== What to work on ==
Below are the entries. Transcribe exactly the lines from the one with "Task: estimate the DFT (PBEsol) result for Pd5ZnP" through the one with "Answer: highest-frequency Γ mode without LO–TO splitting 331", ends included, and leave out all others.

== Given records ==
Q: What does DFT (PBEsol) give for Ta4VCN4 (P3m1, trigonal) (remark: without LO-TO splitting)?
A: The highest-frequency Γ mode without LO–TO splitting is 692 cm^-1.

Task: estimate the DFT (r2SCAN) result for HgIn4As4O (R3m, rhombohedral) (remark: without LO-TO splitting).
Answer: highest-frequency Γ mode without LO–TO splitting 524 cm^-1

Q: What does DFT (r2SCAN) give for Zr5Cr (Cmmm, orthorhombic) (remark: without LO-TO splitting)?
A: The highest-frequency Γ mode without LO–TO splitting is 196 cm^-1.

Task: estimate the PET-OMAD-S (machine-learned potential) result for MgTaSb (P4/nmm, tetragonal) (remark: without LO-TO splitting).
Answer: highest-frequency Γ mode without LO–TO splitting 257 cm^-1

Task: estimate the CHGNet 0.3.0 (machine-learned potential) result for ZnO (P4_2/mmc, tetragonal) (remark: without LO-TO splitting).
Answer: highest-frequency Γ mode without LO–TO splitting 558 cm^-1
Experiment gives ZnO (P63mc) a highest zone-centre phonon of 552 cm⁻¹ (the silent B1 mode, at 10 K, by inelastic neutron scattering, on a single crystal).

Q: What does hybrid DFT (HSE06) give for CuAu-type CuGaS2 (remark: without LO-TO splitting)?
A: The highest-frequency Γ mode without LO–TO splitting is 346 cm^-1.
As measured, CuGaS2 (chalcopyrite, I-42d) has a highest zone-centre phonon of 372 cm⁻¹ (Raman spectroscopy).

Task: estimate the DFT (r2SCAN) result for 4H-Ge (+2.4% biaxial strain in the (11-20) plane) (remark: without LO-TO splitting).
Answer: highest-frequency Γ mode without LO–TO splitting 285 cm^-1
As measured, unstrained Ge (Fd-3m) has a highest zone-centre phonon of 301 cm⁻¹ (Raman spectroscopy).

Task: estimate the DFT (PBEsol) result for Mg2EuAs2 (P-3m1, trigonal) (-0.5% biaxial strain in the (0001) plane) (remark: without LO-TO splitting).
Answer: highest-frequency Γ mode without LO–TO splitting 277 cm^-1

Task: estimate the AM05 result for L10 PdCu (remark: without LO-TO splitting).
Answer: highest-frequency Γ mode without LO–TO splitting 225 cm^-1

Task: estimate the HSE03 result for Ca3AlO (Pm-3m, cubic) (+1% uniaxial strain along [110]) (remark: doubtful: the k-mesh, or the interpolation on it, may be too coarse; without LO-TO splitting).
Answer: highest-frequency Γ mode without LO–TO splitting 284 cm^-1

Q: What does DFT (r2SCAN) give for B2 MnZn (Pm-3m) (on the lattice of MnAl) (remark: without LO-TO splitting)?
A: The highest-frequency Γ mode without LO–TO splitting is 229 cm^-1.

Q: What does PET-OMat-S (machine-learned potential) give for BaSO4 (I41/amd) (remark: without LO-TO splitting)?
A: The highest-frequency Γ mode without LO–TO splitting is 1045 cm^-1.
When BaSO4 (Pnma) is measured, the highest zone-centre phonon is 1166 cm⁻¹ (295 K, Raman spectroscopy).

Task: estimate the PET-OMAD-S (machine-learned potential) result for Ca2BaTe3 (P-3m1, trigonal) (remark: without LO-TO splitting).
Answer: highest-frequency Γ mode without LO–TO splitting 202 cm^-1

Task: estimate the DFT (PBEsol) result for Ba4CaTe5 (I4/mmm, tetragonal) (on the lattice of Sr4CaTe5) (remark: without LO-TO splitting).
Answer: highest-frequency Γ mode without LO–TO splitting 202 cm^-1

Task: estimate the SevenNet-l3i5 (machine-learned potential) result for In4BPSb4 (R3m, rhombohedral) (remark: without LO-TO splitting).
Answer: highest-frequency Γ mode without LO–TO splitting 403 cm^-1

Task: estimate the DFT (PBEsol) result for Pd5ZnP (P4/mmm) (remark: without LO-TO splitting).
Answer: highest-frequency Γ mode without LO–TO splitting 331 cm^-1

--

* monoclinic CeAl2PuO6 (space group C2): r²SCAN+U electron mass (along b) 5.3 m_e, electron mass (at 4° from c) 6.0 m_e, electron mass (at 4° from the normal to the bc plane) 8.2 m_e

==

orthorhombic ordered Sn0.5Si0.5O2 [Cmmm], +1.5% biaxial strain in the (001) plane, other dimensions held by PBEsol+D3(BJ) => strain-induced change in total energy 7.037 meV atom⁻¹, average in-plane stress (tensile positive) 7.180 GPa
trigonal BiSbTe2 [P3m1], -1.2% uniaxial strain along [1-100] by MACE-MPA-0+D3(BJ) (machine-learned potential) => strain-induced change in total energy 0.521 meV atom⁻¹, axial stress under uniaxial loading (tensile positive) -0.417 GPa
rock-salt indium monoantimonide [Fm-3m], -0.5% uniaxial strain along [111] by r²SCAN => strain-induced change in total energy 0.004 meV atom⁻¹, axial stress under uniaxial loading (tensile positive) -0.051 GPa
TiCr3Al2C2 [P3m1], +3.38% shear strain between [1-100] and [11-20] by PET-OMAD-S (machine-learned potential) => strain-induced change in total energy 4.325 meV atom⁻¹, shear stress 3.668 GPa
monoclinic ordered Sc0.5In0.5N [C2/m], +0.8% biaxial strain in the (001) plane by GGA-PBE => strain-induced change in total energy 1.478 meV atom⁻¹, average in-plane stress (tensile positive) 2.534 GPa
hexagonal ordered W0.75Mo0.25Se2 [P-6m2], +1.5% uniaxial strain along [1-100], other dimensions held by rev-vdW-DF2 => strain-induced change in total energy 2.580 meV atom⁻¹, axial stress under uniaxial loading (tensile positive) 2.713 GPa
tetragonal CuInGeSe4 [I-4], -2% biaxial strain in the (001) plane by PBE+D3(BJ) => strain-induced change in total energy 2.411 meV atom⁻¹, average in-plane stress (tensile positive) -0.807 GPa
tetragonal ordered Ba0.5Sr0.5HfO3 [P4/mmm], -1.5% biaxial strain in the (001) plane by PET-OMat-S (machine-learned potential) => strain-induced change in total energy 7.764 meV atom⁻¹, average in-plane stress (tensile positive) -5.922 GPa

== Reply ==
Task: estimate the DFT (PBEsol) result for Pd5ZnP (P4/mmm) (remark: without LO-TO splitting).
Answer: highest-frequency Γ mode without LO–TO splitting 331 cm^-1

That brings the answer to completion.